The S&P 500 and Nasdaq had similar downward trajectories, erasing any gains so far for 2026 and losing 139 points and 151 points for the week, respectively.

Investors and analysts remain hopeful the plummet in stocks and the conflagration in the Middle East is temporary — but markets have already shed trillions of dollars in market cap this year.

“Elevated energy prices, increased uncertainty associated with the Iran war and the potential risks associated with worsening private credit-market conditions should keep stocks under modest pressure over the near term,” John Canavan at Oxford Economics wrote in an investor’s note. “We expect the S&P 500 index to return to our prior baseline once the war ends.”

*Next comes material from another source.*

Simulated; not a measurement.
{"formula": "MnSi", "space_group": "P2_13", "property": "relaxed structure and ground state", "method": {"name": "HSEsol", "program": "dft", "in_general": "The crystal is relaxed with density functional theory in a plane-wave PAW code, using HSEsol, a hybrid of PBEsol with a quarter of exact exchange at short range, with spin. DFT starts from a learned potential's guess (PET-MAD or PET-OMat) where that lies near the starting structure, and from the starting structure too where the guess goes far. A few collinear magnetic orders are tried wherever a moment survives, and the relaxation keeps the starting symmetry unless such an order lowers it. All this is at 0 K, for perfectly ordered crystals, without zero-point energy, spin–orbit coupling, a Hubbard U or long-range dispersion forces. Here r²SCAN relaxes each crystal first and searches its magnetic orders. HSEsol then relaxes it again on a coarser k-mesh, and its energy is corrected to the usual mesh by the change that r²SCAN shows between the two. In HSE06, where we tested it, that leaves an error of about 2 meV per atom in an insulator, and up to 20 in a metal. Where both functionals give a crystal no moments and a gap of over 0.15 eV, and r²SCAN shows that the coarser mesh displaces its structure, that is corrected in the same way.", "caveats": ["In a magnetic alloy or element, HSEsol has several states of the d orbitals, and one of lower symmetry may lie below this one. In our tests in HSE06 one did in four of eight such metals, by 0.04 to 0.21 eV per atom. Opposed spins can themselves lower the symmetry and reach such a state, so the difference between the two orders may be off by as much.", "HSEsol keeps HSE06's screening length, which HSE06's authors chose partly by its agreement with 13 solids' measured band gaps."]}, "notes": ["In a magnetic alloy or element, HSEsol has several states of the d orbitals, and one of lower symmetry may lie below this one. In our tests in HSE06 one did in four of eight such metals, by 0.04 to 0.21 eV per atom. Opposed spins can themselves lower the symmetry and reach such a state, so the difference between the two orders may be off by as much.", "HSEsol began from r²SCAN's result, and ran on a coarser k-mesh. Its energy is corrected to the usual mesh by the change that r²SCAN shows between the two, which in a metal leaves it uncertain by 5 to 20 meV per atom."], "structure": {"cell": {"a": 4.65}, "sites": [["Mn", "4a", 0.11, 0.11, 0.11], ["Si", "4a", 0.4034, 0.4034, 0.4034]], "relaxed_in": "HSEsol", "starting_structure": "a measured one from the Crystallography Open Database", "before_relaxation": {"space_group": "P2_13", "cell": {"a": 4.556}, "sites": [["Mn", "4a", 0.1119, 0.1119, 0.1119], ["Si", "4a", 0.4038, 0.4038, 0.4038]]}}, "values": {"volume_Å3_per_atom": 12.56, "density_g_per_cm3": 5.49, "formation_energy_eV_per_atom": -0.107, "band_gap_eV": 0.0, "magnetic_order": "antiferromagnetic", "net_spin_moment_μB_per_formula_unit": 0.0, "largest_atomic_spin_moment_μB": 3.14}, "measured": ["Measured at an unlisted temperature: a = 4.556 Å (Jørgensen and Rasmussen, Powder Diffraction, 1991; COD 9013972). The relaxed volume is 6.3% larger. In the measured cell, the relaxed fractional coordinates put every atom within 0.02 Å of its measured place."], "notes_on_the_results": {"notes": ["Relaxed MnSi: space group P2_13, 8 atoms in the primitive cell, 12.56 Å³ per atom, 5.49 g/cm³", "Neighbours: Mn has 7 Si (1 at 2.36, 3 at 2.46 and 3 at 2.57 Å) and 6 Mn at 2.85 Å. Si has 7 Mn (1 at 2.36, 3 at 2.46 and 3 at 2.57 Å). The shortest Si–Si distance is 2.87 Å.", "Formation energy: −0.107 eV per atom, from antiferromagnetic δ-Mn (space group Im-3m, not its usual form) and Si (space group Fd-3m).", "Magnetism: antiferromagnetic, with no net moment. Spins are opposed in 1/3 of the Mn–Mn pairs at 2.85 Å. The moments within atomic spheres, whose radii are about 0.4 of each atom's shortest bond and so grow with it, are Mn ±3.14 and ±2.96; Si ±0.10 and ±0.02 μB. r²SCAN searched the magnetic orders from 14 collinear starts, and its best with opposed spins was then relaxed in HSEsol, as were parallel spins. In HSEsol it lies 9.2 meV per Mn below them, give or take 40 on these k-meshes, which is too little to rank them. In r²SCAN itself, the best order with opposed spins lies 59 meV per Mn above parallel spins.", "This order strains the crystal by up to 1.4% and shifts atoms by up to 0.04 Å, which is averaged out in the structure above.", "r²SCAN had relaxed the crystal to 11.82 Å³ per atom.", "Band gap (HSEsol): none, so it is a metal."]}, "run_times": {"this_calculation": ["r²SCAN single point, 8 runs: from 4 s (8 atoms, 432 k-points, light settings) to 60 s (8 atoms, 1,024 k-points, spin-polarised) on 4 vCPUs, summing to 3.3 min.", "r²SCAN single point, 13 runs (spin-polarised): from 14 s (8 atoms, 432 k-points, light settings) to 2.5 min (16 atoms, 216 k-points, light settings) on 16 vCPUs, summing to 11 min.", "r²SCAN relaxation, 3 runs (spin-polarised): from 27 s (8 atoms, 432 k-points, 5 steps) to 3.9 min (16 atoms, 200 k-points, 5 steps) on 16 vCPUs (Intel Xeon), summing to 7.7 min.", "HSEsol single point, 6 runs (spin-polarised): from 31 s (8 atoms, 128 k-points) to 9.7 min (16 atoms, 64 k-points) on 16 vCPUs (AMD EPYC), summing to 17 min.", "HSEsol relaxation, 2 runs (spin-polarised, 6 steps): 2.5 min (8 atoms, 128 k-points) and 16 min (16 atoms, 64 k-points) on 16 vCPUs (AMD EPYC).", "Together these used 15 vCPU-hours."]}}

Oil prices spiked this week, with barrels of Brent crude reaching nearly $94 as the conflict caused maritime traffic through the Strait of Hormuz to slow to a crawl.

Meanwhile, the latest employment numbers released on Friday showed the U.S. economy lost a whopping 92,000 jobs last month. The jobs report also noted an increase in unemployment from 4.3% to 4.4%. The revised December employment report showed the U.S. economy lost 17,000 jobs that month as well.

At least when it comes to poor jobs numbers, experts say the shrinking labor pool may push the Federal Reserve to cut interest rates more aggressively.

“After lackluster job gains in 2025, the labor market is coming to a standstill,” said Jeffrey Roach, chief economist at LPL Financial. “I don’t expect the Fed to act sooner than June, but if the labor market deteriorates faster than expected, officials could cut rates on April 29.”

The Fed meets next on March 17. Most economists have predicted the central bank will cut interest rates at least once and perhaps twice this year, despite calls from President Trump to slash rates more aggressively.

Myriad other economic data this week didn’t garner much optimism. The pair of surveys from the Institute of Supply Management came in roughly as expected, with manufacturing remaining at about 52% and services gaining somewhat to hit 56%.

Experts say the positive reading in both indices — and particularly manufacturing, which is in expansion territory for the second consecutive month after contracting for 10 months — is likely due to artificial intelligence, which helped industries avoid some of the pain from tariffs.

The soft retail sales report from the U.S. Census Bureau, which showed a 0.2% decline in sales for January, was slightly better than the 0.4% decline expected but still points to a growing overall weakness in consumer spending.